**TASK DESCRIPTION**
Among the lines below, some may contain the string "antisite". Say how many do, and give nothing besides the number.

↓↓↓

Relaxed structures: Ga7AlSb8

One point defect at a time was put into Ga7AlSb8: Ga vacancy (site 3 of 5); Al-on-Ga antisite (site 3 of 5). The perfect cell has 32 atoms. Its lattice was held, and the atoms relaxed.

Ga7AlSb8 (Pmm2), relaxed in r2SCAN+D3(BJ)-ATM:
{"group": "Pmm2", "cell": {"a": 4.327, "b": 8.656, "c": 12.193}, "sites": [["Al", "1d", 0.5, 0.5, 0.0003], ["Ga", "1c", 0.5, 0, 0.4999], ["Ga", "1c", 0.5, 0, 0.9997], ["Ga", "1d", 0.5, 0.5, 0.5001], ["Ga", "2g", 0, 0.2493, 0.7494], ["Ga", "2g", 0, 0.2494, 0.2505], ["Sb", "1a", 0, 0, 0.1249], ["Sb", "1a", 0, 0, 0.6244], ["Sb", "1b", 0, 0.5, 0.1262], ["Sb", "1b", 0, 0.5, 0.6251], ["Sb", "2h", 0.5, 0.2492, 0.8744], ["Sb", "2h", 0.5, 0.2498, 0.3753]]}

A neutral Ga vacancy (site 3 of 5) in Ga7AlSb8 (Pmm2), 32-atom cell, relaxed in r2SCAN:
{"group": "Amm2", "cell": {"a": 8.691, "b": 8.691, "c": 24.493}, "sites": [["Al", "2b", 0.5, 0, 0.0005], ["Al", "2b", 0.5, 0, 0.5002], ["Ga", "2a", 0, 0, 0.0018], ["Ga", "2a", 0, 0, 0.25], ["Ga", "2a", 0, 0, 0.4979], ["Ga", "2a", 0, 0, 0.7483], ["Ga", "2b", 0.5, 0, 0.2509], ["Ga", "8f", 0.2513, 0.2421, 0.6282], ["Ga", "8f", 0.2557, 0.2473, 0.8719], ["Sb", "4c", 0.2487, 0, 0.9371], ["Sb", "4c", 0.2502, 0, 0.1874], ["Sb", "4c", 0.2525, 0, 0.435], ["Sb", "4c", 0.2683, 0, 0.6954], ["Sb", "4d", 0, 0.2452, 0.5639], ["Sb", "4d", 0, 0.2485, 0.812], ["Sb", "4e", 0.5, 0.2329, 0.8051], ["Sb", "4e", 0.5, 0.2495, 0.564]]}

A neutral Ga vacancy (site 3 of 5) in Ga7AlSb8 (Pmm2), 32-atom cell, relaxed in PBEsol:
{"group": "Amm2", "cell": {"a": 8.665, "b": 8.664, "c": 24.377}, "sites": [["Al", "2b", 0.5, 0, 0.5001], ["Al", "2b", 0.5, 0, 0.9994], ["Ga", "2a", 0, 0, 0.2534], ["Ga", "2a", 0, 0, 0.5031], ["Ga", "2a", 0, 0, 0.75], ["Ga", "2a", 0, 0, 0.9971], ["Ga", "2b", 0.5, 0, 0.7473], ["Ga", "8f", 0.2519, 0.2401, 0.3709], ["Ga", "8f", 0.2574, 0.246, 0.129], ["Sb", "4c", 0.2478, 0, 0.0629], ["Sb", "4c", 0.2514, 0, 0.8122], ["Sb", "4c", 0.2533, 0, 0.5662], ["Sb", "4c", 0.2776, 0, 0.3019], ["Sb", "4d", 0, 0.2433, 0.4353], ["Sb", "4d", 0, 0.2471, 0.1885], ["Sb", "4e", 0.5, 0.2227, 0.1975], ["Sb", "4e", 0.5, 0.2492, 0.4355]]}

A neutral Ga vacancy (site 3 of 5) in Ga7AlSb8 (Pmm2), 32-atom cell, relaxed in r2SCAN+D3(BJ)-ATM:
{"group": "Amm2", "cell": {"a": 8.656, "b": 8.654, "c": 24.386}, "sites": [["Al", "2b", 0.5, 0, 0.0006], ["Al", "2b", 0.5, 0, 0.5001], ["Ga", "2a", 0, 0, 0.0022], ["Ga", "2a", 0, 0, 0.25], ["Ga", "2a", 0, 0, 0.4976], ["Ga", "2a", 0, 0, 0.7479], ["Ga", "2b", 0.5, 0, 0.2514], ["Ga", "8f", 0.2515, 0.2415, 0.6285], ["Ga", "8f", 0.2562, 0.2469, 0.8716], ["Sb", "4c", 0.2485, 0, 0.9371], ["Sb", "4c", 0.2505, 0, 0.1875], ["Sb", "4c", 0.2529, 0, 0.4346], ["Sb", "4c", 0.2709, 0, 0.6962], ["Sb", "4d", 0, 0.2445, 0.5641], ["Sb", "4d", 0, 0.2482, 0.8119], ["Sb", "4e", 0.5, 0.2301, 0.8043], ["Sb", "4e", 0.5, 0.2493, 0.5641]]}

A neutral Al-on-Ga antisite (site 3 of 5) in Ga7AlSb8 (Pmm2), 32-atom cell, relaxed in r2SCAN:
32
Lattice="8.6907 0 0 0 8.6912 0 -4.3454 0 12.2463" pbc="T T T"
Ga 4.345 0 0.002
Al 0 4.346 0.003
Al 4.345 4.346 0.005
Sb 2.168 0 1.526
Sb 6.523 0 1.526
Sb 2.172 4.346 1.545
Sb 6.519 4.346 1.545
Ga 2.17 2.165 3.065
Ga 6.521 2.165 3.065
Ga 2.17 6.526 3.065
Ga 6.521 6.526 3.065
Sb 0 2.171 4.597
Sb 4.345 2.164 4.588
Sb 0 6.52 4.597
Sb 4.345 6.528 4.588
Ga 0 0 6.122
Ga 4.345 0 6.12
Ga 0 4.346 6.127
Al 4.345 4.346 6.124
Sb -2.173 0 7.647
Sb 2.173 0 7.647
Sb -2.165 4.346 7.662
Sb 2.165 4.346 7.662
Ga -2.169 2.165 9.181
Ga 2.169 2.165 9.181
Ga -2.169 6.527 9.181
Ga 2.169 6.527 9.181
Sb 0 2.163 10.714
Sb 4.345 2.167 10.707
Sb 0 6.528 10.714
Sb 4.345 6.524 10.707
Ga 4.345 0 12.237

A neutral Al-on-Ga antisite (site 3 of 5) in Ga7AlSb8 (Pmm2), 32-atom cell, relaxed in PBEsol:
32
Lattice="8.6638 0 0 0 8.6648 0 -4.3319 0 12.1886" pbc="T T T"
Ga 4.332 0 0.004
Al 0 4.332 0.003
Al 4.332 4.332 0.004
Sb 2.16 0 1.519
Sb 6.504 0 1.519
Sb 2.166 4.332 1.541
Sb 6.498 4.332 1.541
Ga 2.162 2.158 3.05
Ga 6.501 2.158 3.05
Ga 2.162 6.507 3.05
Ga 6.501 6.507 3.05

↑↑↑

**RESULT FOR THIS TASK**
3